I'll tap my foot and drum my fingers on a table or something where the notes occur, and say things like "ba-da-da-DA" under my breath. Yeah, non-musicians must think we're crazy. Once I've got it in my head, I'll keep the foot tapping going and try to play the notes on the guitar. If it I don't get it after a few tries, I'll do my finger drumming/"ba-da-da-ing" to re-inforce it, then try again. Sometimes, I'll start the guitar part by just repeating a single note, rather than playing all of them, so I can concentrate on the timing. Also, break learning it down into small chunks, a bar at a time, or even just a couple of beats. The other thing I'll do is get a chunk of the timing down on the guitar, and improvise for a couple of minutes, using just that timing (or at least using it as a central theme) - just kind of exploring it. That really locks it in.
#8
One thing I forgot to mention in the last post is how important it is to have a mneumonic for rests when you're tapping something out. For example, suppose you had a rhythm that was two beats long, that had 4 16th notes on the first beat, a 16th note rest which would land on the 2nd beat, then a 16th note, then rest for the remainder of the 2nd beat. Ok, that's a little awkward. But suppose that 16th note rest wasn't there. Then it would be a lot easier - DA-da-da-da-DA-da----. Ok, suppose your mneumonic for rests was "um". Then you just replace the note you inserted with an "Um": Da-da-da-da-Um-da. Of course you've got to train yourself not to play on the "Um". And the next step after that is to remove the "Um". And it becomes: Da-da-da-da-*tap foot*-da-----
I hope this helps. Doing stuff like this helped me tremendously in "getting" different rhythms.
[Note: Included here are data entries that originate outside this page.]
Relaxed structures: CaI2 on PtO2

In the stack, the two sheets are strained by up to about 3% to share a cell.

The stack (Ca9I18O38Pt19), relaxed in r2SCAN+rVV10:
84
Lattice="13.5162 0 0 -6.7581 11.7053 0 0 0 22.6341" pbc="T T F"
O 3.553 0.411 6.99
O 8.893 1.028 6.989
O 0.715 1.645 6.989
O 6.048 2.262 6.988
O 11.384 2.874 6.989
O 3.202 3.488 6.989
O 8.536 4.107 6.989
O 0.353 4.724 6.988
O 5.69 5.338 6.989
O -2.487 5.954 6.987
O 2.845 6.573 6.987
O 8.178 7.189 6.987
O -0.001 7.804 6.991
O 5.336 8.421 6.99
O -2.844 9.039 6.989
O 2.492 9.651 6.988
O -5.69 10.264 6.99
O -0.356 10.881 6.987
O 4.977 11.501 6.988
Pt 0 -0.001 7.945
Pt 5.335 0.616 7.943
Pt 7.826 2.464 7.95
Pt -0.354 3.081 7.949
Pt 4.98 3.696 7.95
Pt 10.315 4.312 7.947
Pt 2.133 4.928 7.945
Pt 7.468 5.545 7.948
Pt 4.624 6.776 7.948
Pt -3.556 7.394 7.944
Pt 1.78 8.009 7.949
Pt 4.267 9.858 7.95
Pt -3.913 10.473 7.95
Pt 1.423 11.088 7.946
Pt 10.67 1.233 7.951
Pt 2.49 1.848 7.953
Pt -0.712 6.16 7.951
Pt 7.113 8.625 7.953
Pt -1.067 9.242 7.952
O 1.775 0.202 8.909
O 7.113 0.817 8.899
O 12.454 1.436 8.902
O 4.272 2.053 8.91
O 9.603 2.671 8.912
O 1.424 3.288 8.912
O 6.759 3.903 8.911
O -1.425 4.516 8.91
O 3.907 5.133 8.902
O 9.248 5.753 8.896
O 1.07 6.368 8.906
O 6.402 6.981 8.912
O -1.78 7.596 8.909
O 3.56 8.212 8.908
O -4.622 8.827 8.91
O 0.711 9.447 8.91
O 6.044 10.066 8.907
O -2.134 10.684 8.907
O 3.2 11.296 8.911
I 2.563 1.474 12.087
I 7.067 1.479 12.102
I 11.565 1.47 12.098
I 0.307 5.367 12.089
I 4.823 5.375 12.095
I 9.322 5.367 12.108
I -1.942 9.272 12.088
I 2.561 9.277 12.085
I 7.072 9.272 12.09
Ca 0.31 0.17 13.858
Ca 4.815 0.17 13.859
Ca 9.32 0.17 13.86
Ca -1.943 4.071 13.861
Ca 2.563 4.072 13.858
Ca 7.068 4.072 13.862
Ca -4.195 7.973 13.86
Ca 0.31 7.973 13.858
Ca 4.816 7.974 13.859
I 0.31 2.771 15.626
I 4.815 2.771 15.627
I 9.321 2.77 15.628
I -1.942 6.673 15.627
I 2.563 6.673 15.625
I 7.068 6.674 15.627
I -4.196 10.575 15.626
I 0.31 10.574 15.626
I 4.816 10.575 15.626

By the way - it's best if you do all this stuff w/o the guitar at first. Just tap your foot, and tap your knee with your fingers for where the notes should go. For transferring to this guitar, it's best to first just play the rhythm with palm-muted open E's or A's at first, so you can have all your attention on the timing.
Last edited by se012101 at Jan 23, 2014,
#9
What if you can't sing it? Let's say you just have a terrible sense of rhythm, how do you learn to "feel" songs with odd time signatures? Is there a way to improve your rhythm?